== ACTIVITY ==
Search the material below for the string "elastic" and extract each line that has it.

== EXERCISE MATERIAL ==

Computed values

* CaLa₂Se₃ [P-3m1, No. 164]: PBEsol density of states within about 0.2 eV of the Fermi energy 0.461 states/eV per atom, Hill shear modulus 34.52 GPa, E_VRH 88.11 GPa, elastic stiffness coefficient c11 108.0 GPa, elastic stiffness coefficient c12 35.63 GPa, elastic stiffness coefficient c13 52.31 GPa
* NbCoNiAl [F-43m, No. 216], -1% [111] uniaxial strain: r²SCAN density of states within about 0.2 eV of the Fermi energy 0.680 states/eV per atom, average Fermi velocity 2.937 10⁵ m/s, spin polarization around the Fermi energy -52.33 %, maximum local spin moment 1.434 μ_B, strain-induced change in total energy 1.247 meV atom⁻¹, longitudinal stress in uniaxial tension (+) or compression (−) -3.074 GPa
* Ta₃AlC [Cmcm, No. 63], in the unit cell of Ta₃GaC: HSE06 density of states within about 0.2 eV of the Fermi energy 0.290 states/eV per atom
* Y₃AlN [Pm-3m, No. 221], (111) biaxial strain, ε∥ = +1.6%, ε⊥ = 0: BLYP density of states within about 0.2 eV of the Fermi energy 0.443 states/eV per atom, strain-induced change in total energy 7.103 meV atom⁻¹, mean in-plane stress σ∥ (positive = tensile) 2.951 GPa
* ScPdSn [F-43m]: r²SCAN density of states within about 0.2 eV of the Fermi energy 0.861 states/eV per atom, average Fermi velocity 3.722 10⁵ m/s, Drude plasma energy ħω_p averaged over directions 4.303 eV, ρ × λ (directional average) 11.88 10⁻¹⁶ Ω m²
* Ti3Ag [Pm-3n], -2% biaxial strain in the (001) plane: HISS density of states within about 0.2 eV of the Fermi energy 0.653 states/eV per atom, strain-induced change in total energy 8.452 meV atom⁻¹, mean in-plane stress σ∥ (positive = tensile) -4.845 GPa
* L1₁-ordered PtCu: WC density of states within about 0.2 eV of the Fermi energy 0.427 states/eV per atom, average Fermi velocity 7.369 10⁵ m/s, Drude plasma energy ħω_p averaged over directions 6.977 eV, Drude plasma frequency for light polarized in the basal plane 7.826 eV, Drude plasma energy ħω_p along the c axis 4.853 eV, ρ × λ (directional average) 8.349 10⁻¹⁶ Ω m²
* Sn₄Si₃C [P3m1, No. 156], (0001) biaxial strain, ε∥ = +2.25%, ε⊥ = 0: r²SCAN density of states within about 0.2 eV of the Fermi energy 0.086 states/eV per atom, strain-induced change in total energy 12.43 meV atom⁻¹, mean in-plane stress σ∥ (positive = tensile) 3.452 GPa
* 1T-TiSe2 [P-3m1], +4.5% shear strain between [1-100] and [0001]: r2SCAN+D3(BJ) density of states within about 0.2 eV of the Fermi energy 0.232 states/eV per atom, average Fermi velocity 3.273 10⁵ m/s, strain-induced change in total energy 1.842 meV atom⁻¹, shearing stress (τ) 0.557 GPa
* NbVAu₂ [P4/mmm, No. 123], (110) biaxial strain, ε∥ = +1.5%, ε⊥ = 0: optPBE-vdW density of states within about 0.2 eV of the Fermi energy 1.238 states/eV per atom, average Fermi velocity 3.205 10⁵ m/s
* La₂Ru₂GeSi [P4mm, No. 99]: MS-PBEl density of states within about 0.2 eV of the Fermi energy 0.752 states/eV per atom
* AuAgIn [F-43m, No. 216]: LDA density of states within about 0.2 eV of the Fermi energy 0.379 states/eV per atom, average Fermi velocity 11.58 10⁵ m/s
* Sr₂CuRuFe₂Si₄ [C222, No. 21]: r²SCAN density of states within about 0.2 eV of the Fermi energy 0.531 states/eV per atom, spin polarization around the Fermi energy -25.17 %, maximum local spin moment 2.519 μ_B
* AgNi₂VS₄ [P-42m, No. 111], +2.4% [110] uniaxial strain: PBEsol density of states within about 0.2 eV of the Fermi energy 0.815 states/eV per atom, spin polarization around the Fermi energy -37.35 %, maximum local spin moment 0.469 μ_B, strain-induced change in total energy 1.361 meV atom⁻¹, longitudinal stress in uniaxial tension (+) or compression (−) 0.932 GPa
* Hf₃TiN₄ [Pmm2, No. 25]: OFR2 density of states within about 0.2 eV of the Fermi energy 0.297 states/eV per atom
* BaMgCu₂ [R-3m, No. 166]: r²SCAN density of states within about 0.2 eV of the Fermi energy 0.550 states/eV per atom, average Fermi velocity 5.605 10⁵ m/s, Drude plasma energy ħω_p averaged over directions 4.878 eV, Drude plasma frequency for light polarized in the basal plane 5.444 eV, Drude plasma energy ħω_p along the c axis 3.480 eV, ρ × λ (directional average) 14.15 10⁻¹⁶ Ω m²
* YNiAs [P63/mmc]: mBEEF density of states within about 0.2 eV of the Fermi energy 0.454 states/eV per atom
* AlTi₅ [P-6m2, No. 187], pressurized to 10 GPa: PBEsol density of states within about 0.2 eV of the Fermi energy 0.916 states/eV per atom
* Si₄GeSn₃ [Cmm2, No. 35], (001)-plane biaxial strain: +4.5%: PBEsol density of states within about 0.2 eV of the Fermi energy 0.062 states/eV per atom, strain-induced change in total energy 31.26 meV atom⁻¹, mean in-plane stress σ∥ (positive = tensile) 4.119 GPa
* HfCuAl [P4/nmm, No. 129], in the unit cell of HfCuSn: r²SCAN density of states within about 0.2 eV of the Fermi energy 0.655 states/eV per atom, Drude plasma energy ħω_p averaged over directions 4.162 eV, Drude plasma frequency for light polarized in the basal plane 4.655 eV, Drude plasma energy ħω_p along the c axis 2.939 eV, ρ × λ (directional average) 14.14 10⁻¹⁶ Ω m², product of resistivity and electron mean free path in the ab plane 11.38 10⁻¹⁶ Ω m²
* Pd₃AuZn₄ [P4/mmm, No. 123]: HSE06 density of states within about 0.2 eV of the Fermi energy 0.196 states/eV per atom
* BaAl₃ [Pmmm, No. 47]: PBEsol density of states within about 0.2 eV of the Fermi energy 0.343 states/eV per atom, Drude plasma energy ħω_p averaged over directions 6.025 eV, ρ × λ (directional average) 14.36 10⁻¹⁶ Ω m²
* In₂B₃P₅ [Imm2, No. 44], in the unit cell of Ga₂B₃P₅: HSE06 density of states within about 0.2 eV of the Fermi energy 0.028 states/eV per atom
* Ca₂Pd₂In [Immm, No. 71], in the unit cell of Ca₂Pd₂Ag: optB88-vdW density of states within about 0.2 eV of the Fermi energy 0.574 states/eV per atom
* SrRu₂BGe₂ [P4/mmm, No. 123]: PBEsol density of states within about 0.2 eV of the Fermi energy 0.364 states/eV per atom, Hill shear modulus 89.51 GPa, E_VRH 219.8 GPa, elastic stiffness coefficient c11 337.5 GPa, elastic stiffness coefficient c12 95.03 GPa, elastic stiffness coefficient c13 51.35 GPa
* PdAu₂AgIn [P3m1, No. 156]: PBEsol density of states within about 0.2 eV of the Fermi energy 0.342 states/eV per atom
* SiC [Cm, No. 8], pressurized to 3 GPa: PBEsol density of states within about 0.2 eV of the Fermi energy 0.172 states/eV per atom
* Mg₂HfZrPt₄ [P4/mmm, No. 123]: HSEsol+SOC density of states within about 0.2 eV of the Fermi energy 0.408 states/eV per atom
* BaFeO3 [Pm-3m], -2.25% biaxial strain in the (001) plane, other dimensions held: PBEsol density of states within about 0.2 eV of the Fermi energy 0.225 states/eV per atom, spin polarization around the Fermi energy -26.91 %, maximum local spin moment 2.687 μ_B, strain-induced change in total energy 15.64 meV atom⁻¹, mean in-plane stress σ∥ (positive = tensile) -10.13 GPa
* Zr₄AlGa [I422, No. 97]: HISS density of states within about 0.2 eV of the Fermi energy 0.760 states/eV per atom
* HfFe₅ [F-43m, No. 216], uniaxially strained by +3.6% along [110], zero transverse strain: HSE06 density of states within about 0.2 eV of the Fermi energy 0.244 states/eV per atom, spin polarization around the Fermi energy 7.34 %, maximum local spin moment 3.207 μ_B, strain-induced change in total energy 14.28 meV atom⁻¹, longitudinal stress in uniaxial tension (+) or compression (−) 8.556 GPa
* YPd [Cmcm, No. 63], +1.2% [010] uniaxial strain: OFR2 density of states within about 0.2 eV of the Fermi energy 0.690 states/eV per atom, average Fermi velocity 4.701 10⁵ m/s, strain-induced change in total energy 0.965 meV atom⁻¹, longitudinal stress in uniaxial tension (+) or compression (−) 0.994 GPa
---
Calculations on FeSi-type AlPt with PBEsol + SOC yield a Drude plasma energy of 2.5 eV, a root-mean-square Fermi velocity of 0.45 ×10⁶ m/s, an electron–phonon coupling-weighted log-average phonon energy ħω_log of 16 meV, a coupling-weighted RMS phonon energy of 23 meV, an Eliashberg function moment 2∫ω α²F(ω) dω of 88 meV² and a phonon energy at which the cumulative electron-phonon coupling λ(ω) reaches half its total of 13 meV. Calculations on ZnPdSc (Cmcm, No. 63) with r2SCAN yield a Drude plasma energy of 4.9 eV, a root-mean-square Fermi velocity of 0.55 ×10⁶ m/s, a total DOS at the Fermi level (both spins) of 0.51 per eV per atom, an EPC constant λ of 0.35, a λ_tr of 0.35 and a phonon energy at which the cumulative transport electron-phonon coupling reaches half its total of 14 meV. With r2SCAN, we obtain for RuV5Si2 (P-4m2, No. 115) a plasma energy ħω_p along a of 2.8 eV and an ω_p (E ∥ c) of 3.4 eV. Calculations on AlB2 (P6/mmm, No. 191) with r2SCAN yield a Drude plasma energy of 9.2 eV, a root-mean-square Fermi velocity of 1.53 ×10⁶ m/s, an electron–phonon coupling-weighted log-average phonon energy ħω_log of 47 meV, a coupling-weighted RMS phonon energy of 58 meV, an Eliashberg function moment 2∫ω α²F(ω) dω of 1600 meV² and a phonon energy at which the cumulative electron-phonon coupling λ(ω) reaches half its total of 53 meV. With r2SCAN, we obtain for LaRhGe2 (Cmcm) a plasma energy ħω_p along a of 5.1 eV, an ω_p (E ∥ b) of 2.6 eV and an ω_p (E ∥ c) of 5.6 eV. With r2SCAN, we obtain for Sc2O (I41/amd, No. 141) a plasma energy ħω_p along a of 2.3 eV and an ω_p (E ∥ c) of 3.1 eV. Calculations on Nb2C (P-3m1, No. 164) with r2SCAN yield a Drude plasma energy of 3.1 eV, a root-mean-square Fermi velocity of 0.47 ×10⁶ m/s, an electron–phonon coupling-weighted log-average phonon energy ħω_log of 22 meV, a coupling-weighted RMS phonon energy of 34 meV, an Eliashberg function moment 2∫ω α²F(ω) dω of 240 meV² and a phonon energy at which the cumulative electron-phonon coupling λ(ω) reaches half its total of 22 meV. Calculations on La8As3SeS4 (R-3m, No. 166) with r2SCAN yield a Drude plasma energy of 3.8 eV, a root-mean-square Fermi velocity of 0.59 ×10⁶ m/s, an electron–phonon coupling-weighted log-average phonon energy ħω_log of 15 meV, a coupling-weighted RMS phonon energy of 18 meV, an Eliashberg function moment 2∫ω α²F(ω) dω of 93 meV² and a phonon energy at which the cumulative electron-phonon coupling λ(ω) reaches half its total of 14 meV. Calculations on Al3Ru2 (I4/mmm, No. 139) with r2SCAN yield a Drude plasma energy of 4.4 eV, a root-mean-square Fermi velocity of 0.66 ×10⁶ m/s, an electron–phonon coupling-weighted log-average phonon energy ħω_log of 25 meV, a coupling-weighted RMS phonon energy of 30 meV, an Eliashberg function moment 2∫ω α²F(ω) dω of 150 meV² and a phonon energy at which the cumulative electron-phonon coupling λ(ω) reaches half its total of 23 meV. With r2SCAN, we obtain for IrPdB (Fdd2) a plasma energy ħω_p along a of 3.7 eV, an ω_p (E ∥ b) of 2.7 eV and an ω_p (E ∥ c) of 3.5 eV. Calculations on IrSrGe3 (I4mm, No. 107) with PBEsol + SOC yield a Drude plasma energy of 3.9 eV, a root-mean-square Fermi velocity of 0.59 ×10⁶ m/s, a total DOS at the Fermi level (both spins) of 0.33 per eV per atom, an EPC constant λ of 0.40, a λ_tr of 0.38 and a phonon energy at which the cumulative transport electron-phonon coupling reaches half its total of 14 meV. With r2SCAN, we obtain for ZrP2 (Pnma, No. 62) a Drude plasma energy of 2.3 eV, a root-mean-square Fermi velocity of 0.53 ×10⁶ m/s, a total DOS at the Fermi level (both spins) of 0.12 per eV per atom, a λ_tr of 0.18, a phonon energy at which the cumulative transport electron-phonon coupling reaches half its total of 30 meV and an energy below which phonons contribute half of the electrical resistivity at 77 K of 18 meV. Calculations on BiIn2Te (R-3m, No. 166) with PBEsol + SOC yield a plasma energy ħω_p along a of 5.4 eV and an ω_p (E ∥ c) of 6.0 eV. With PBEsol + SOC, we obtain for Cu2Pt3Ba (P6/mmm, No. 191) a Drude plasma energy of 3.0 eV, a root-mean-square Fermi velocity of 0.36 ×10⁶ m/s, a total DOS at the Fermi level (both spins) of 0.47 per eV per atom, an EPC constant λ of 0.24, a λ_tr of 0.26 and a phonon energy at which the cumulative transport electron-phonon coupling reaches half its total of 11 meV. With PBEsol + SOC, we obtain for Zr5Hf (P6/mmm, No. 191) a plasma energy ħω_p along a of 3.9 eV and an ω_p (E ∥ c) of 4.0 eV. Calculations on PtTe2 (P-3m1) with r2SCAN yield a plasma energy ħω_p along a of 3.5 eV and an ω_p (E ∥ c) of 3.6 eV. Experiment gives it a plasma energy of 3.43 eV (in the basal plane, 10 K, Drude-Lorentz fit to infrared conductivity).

== ANSWER FOR THIS EXERCISE ==
* CaLa₂Se₃ [P-3m1, No. 164]: PBEsol density of states within about 0.2 eV of the Fermi energy 0.461 states/eV per atom, Hill shear modulus 34.52 GPa, E_VRH 88.11 GPa, elastic stiffness coefficient c11 108.0 GPa, elastic stiffness coefficient c12 35.63 GPa, elastic stiffness coefficient c13 52.31 GPa
* SrRu₂BGe₂ [P4/mmm, No. 123]: PBEsol density of states within about 0.2 eV of the Fermi energy 0.364 states/eV per atom, Hill shear modulus 89.51 GPa, E_VRH 219.8 GPa, elastic stiffness coefficient c11 337.5 GPa, elastic stiffness coefficient c12 95.03 GPa, elastic stiffness coefficient c13 51.35 GPa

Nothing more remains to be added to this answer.